While these strains are sold only to adults in adult stores, it is conceivable a kid could find a bag lying around somewhere, see that it says “Girl Scout Cookies,” become excited at the prospect of a tasty cookie, open it up to find a dried piece of flower, shrug his shoulders and gulp it down. A very determined, stupid kid, I suppose.

Girl Scout at Pot Shop
Outside the dispensary, you can buy Girl Scout Cookies. Not inside.

But OK, let’s accept the premise that we’ve got to do everything in our power to protect the children from the herb that’s incapable of killing them, and crucial to that mission is prohibiting the marketing of marijuana that in any way that might even remotely entice the children.

How, then, do we reconcile OLCC’s seeming reluctance to ban peppermint-flavored, candy-cane-wrappered vodka? Or “hard lemonade” and “hard root beer?” Or yummy foil-wrapped chocolates with liquor in the center?


This two-faced approach to cannabis and alcohol is just the latest example of cannabigotry from a state where the voters mandated that we “treat marijuana like alcohol.” Another would be the Oregon Brewer’s Festival.
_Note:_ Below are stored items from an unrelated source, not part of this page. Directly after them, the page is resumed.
First-principles data

Crystal; Space group; Functional; Result
Ca3Rh4In4; I-43m; r²SCAN; "field gradient Vzz (Ca) -4.34 ×10²¹ V/m²; field gradient's asymmetry (Ca) 0.00; quadrupole coupling size (Ca) 4.28 MHz; highest NQR line (Ca) 0.917 MHz; field gradient Vzz (Rh) -3.91 ×10²¹ V/m²; field gradient's asymmetry (Rh) 0.00"
RaGaAlO4; P321; r²SCAN; "field gradient Vzz (Al) 0.92 ×10²¹ V/m²; field gradient's asymmetry (Al) 0.00; quadrupole coupling size (Al) 3.25 MHz; highest NQR line (Al) 0.976 MHz"
Zn13In intermetallic; Fm-3c; r²SCAN; field gradient Vzz (In) 0.00 ×10²¹ V/m²
AcInIO6; P312; r²SCAN; "field gradient Vzz (In) 5.58 ×10²¹ V/m²; field gradient's asymmetry (In) 0.00; quadrupole coupling size (In) 104 MHz; highest NQR line (In) 17.4 MHz; field gradient Vzz (Ac) -15.8 ×10²¹ V/m²; field gradient's asymmetry (Ac) 0.00"
Au3Br3ORb8; R-3m; r²SCAN+rVV10; "field gradient Vzz (O) 0.61 ×10²¹ V/m²; field gradient's asymmetry (O) 0.00; quadrupole coupling size (O) 0.375 MHz; highest NQR line (O) 0.112 MHz; field gradient Vzz (Br) 1.30 ×10²¹ V/m²; field gradient's asymmetry (Br) 0.15"
MnZn5 intermetallic; Cmmm; r²SCAN; "field gradient Vzz (Mn) 1.52 ×10²¹ V/m²; field gradient's asymmetry (Mn) 0.17; quadrupole coupling size (Mn) 12.1 MHz; highest NQR line (Mn) 3.62 MHz"
potassium lanthanum silver sulfide (KLa2AgS4); Cmcm; r²SCAN+rVV10; "field gradient Vzz (La) 3.15 ×10²¹ V/m²; field gradient's asymmetry (La) 0.27; quadrupole coupling size (La) 15.7 MHz; highest NQR line (La) 3.34 MHz"
Ca2Sn3 intermetallic; Cmce; r²SCAN; "field gradient Vzz (Ca) -0.46 ×10²¹ V/m²; field gradient's asymmetry (Ca) 0.57; quadrupole coupling size (Ca) 0.458 MHz; highest NQR line (Ca) 0.095 MHz"
K2O10Si3Sr3; C2/c; r²SCAN; "field gradient Vzz (K) 0.66 ×10²¹ V/m²; field gradient's asymmetry (K) 0.96; quadrupole coupling size (K) 0.967 MHz; highest NQR line (K) 0.552 MHz"
cesium arsenide (Cs3As); P63cm; r²SCAN+rVV10; "field gradient Vzz (As) -1.66 ×10²¹ V/m²; field gradient's asymmetry (As) 0.67; quadrupole coupling size (As) 12.5 MHz; highest NQR line (As) 6.68 MHz"
AlGaNi2Rh2Ti2; P-4m2; r²SCAN; "field gradient Vzz (Ni) -4.09 ×10²¹ V/m²; field gradient's asymmetry (Ni) 0.16; quadrupole coupling size (Ni) 16.0 MHz; highest NQR line (Ni) 8.05 MHz; field gradient Vzz (Rh) -3.78 ×10²¹ V/m²; field gradient's asymmetry (Rh) 0.16"
actinium iron cobalt silicide (Ac2Fe3CoSi4); P-4m2; r²SCAN; "field gradient Vzz (Ac) -23.0 ×10²¹ V/m²; field gradient's asymmetry (Ac) 0.10; field gradient Vzz (Co) 1.07 ×10²¹ V/m²; field gradient's asymmetry (Co) 0.75; quadrupole coupling size (Co) 10.9 MHz; highest NQR line (Co) 2.19 MHz"
strontium oxide (SrO2); P42/mnm; r²SCAN; "field gradient Vzz (Sr) 9.19 ×10²¹ V/m²; field gradient's asymmetry (Sr) 0.61; quadrupole coupling size (Sr) 67.8 MHz; highest NQR line (Sr) 10.9 MHz; field gradient Vzz (O) 29.2 ×10²¹ V/m²; field gradient's asymmetry (O) 0.05"
CsLiO5Si2; P21; r²SCAN; "field gradient Vzz (Cs) 10.2 ×10²¹ V/m²; field gradient's asymmetry (Cs) 0.55; quadrupole coupling size (Cs) 0.848 MHz; highest NQR line (Cs) 0.176 MHz; field gradient Vzz (Li) 0.25 ×10²¹ V/m²; field gradient's asymmetry (Li) 0.48"
SrMg2IrGa intermetallic; P4/mmm; r²SCAN; "field gradient Vzz (Sr) -1.25 ×10²¹ V/m²; field gradient's asymmetry (Sr) 0.00; quadrupole coupling size (Sr) 9.19 MHz; highest NQR line (Sr) 1.53 MHz; field gradient Vzz (Mg) -4.82 ×10²¹ V/m²; field gradient's asymmetry (Mg) 0.29"
ZnHfN2; I-42d; r²SCAN; "field gradient Vzz (Zn) -0.089 ×10²¹ V/m²; field gradient's asymmetry (Zn) 0.00; quadrupole coupling size (Zn) 0.263 MHz; highest NQR line (Zn) 0.079 MHz; field gradient Vzz (Hf) -7.30 ×10²¹ V/m²; field gradient's asymmetry (Hf) 0.00"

Hf1 Mg1 N2 (space group I41/amd); HSE06; lowest optical phonon at the zone centre (negative if imaginary) 135.9 cm⁻¹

Simulation summary

| formula | space group | system | expt. | theory | remark | result |
|---|---|---|---|---|---|---|
| Al2 O6 Sr3 | I4/mmm | - | - | r²SCAN | - | CBM effective mass 0.61 m₀ |
| Ag1 Ga1 Te2 | R3m | - | - | vdW-DF-cx | - | lowest zone-center optical phonon frequency (negative if imaginary) 32.02 cm⁻¹ |
| As4 Ga2 In3 Sb1 | R3m | -1% equibiaxial strain in (0001) | - | GGA-PBEsol | - | volume per atom 26.8 Å³ per atom |
| 10H-ZnS | P63mc | -1.6% biaxial strain in the (0001) plane | unstrained ZnS (F-43m): static permittivity 8.9 (300 K, oscillator fit to infrared reflectivity) | r²SCAN | - | low-frequency dielectric constant 8.3 |
| Al2 Cs2 N2 S1 | C2/m | - | - | GGA-PBEsol | - | Voigt–Reuss–Hill shear modulus 22.27 GPa; Young's modulus (Voigt–Reuss–Hill average) 56.93 GPa; ν_H 0.278; polycrystalline P-wave velocity 4.038 km s⁻¹; S-wave velocity of the polycrystalline material 2.239 km s⁻¹ |
| Sc2RuIr | Fm-3m | - | - | GGA-PBEsol | - | incompressibility 173 GPa |
| Ba1 Ca1 Hf2 O6 | Imm2 | - | - | DFT-LDA | doubtful | directionally averaged hole effective mass (harmonic mean) 2.318 m₀ |
| Sr2AuCu | Fm-3m | - | - | HSE | - | formation enthalpy -0.31 eV per atom |
| Hg1 Rb2 Se1 | Fm-3m | - | - | SevenNet-0 (machine-learned potential) | - | polycrystalline P-wave velocity 2.264 km s⁻¹; S-wave velocity of the polycrystalline material 1.157 km s⁻¹; θ_D from elastic constants 116.4 K |
| B2 Co2 Hf1 | I4/mmm | - | - | PET-OMat-S (machine-learned potential) | - | Voigt–Reuss–Hill shear modulus 159.1 GPa; Young's modulus (Voigt–Reuss–Hill average) 392.7 GPa; C11 404.0 GPa; C12 160.1 GPa; C13 171.1 GPa; C33 405.2 GPa |
| Ba2CdB2O6 | C2/m | +1% uniaxial strain along [010] | - | DFT-LDA | - | E_strain 0.712 meV atom⁻¹; uniaxial stress (tension positive) 1.751 GPa |
| Au1 Ba2 Cu1 | R3m | ε_[1-100] = -1.2%, uniaxial | - | HSEsol | - | volume per atom 37.2 Å³ per atom |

β-Mo2N by r2SCAN → bulk elastic modulus 320 GPa [expt.: Mo2N (phase not stated): bulk modulus = 301 GPa]
Li3Co3Ga4 (P-3) by r2SCAN → bulk elastic modulus 47 GPa
Ag2BiIO6 (R3, no. 146) by r2SCAN+rVV10 → bulk elastic modulus 80 GPa
SrMgMo2N4 (P-3m1, no. 164) by r2SCAN → bulk elastic modulus 236 GPa
Ag2CoAlF7 (C2/c, no. 15) by r2SCAN+U → bulk elastic modulus 79 GPa
La2NiCoO6 (R-3, no. 148) by r2SCAN → bulk elastic modulus 184 GPa
W2Be2C3 (P6_3/mmc, no. 194) by r2SCAN → bulk elastic modulus 324 GPa
W2OsC (R-3m) by r2SCAN → bulk elastic modulus 349 GPa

For over a decade, the cannabis community had held an event called Hempstalk. The city did everything it could to shut down this gathering when marijuana was illegal. Now that it is legal, Hempstalk continues to be harassed and thwarted by city officials. Chief among the concerns of the authorities is the welfare of the children who might be exposed to adults using cannabis.

But for the Brewer’s Festival that attracts 80,000 people to openly drink alcohol in public, the red carpet has been rolled out annually for 31 years. They not only allow you to bring your children to the event, they provide them their own beverages for aping the adults around them and entice them with fun face painting!

Oregon Brewer's Festival
Well, of course you can bring children to an event where 80,000 people are taking drugs, just sign a form promising you won’t let them try any.

I’ve already written about OLCC’s other two-facedness with respect to protecting the children from the character-destroying sight of their parents engaging in the wicked behavior of consuming cannabis. It’s not enough to warn us to keep pot locked up away from kids. Every purchase of cannabis in Oregon must be accompanied by this slip of paper reminding adults that using marijuana around kids is unsafe and unhealthy.

Actual printed warning every licensed marijuana retailer must include with every marijuana purchase.

However, not only does the OLCC not require such a warning instructing parents to lock up their booze away from kids and not to drink in front of their kids, OLCC actually provides guidance to parents that, under Oregon law, they can drink up with their kids.

“Whoa, hold on, kiddo, lemme put this joint out before we toast to your 16th birthday…”

This continued separate-but-unequal treatment by the OLCC over the two drugs they regulate is maddening enough. But to be told their reasoning for restrictions on the safer of the two drugs is out of concern for the children is indefensible bullshit when they’re silent or even encouraging of enticing the children to use the more harmful of the two drugs.